FDC maintains its proposal to reduce debt service in the 2009 budget. Specifically, we propose the non-allocation of interest payments worth $317.88 million or P14.30 billion earmarked for:

• loan payments for illegitimate debts –  a total of $80.14 million or P3.61 billion.
• proposed loans which doubled for 2009 – amounting to $237.74 million or P10.698 billion.

As in the 2008 budget, the freed-up debt service funds should be re-channeled to an economic and social “stimulus package” to shield the Philippines from the US financial fallout, mitigate the current price crisis, and serve as counter-cyclical measure in a period of global economic downturn.

• Priority should be given to social and economic services and other productive expenditures. The Alternative Budget Initiative (ABI) already proposed increases of P34.85 billion.

• The stimulus package should also include a tax cut, in particular the suspension of Value Added Tax (VAT) on oil and power as a source of financing for the 2009 budget through a General Provision. This would in effect free a total of P92.77 billion for the public to spend.

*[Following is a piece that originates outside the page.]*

DFT results

Calculations on the reaction Mo(PhEt)2* + O* → Mo(cyclo[C(CHCH3)CHCHCHCHCH])(PhEt)* + OH* on Mo(110) precovered with 9.1 O per nm² (1.75 nm² cell, PhEt: ethylbenzene) with harmonic transition-state theory on r2SCAN+rVV10//rev-vdW-DF2 (remark: the same calculation in rev-vdW-DF2 missed its lab check on clean surfaces' barriers; includes a transfer of charge that depends on the cell, and is probably overstated; may be too fast, as any rise to the separated fragments isn't counted) yield a log10 of the forward rate constant in site⁻¹ s⁻¹ at 200 °C and unit coverages of -9.4, a log10 of the forward rate constant in site⁻¹ s⁻¹ at 300 °C and unit coverages of -5.6 and a log10 of the forward rate constant in site⁻¹ s⁻¹ at 400 °C and unit coverages of -3.0.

The proposed tax cut  includes the following:

o VAT on Petroleum Products as collected by BIR, P770 million.
o VAT on Raw Materials for Petroleum Products as collected by BIR, P1 million.
o VAT on Electric Power Industry, P15.42 billion.
o VAT on Electric Cooperatives, P894 million.
o VAT on Petroleum Products as collected by BoC, P30.09 billion.
o VAT on Raw Materials for Petroleum Products as collected by BoC, P45.59 billion.

Legislative Proposals towards Fiscal Democracy

One of the best ways to correct the huge democratic deficit in the budget process is for Congress to reclaim its lost constitutional power of the purse by curbing the executive department’s unregulated fiscal powers.

Thus, we in FDC call for the following:

• Amendment of the Revised Administrative Code of 1987 as instituted by Executive Order 292 so as to remove the executive powers of impoundment (Section 38), realignment of savings (Section 39) and automatic debt servicing (Section 26 B).

• Amendment of the Foreign Borrowings Act of 1966 (as amended by PD 1939) and the Official Development Act of 1996 to place more Congressional limits and parameters on the unilateral contracting of loans,

• Legislation of parameters for the line-veto and reenactment.

• Passage of House Joint Resolution No. 4 mandating Congress to create a Congressional Debt Commission which will audit all public debt and contingent liabilities.

Likewise, to ensure transparency, accountability and budget responsiveness to people’s needs, we call for the institutionalization of grassroots people’s participation and involvement in all stages and levels of budget development.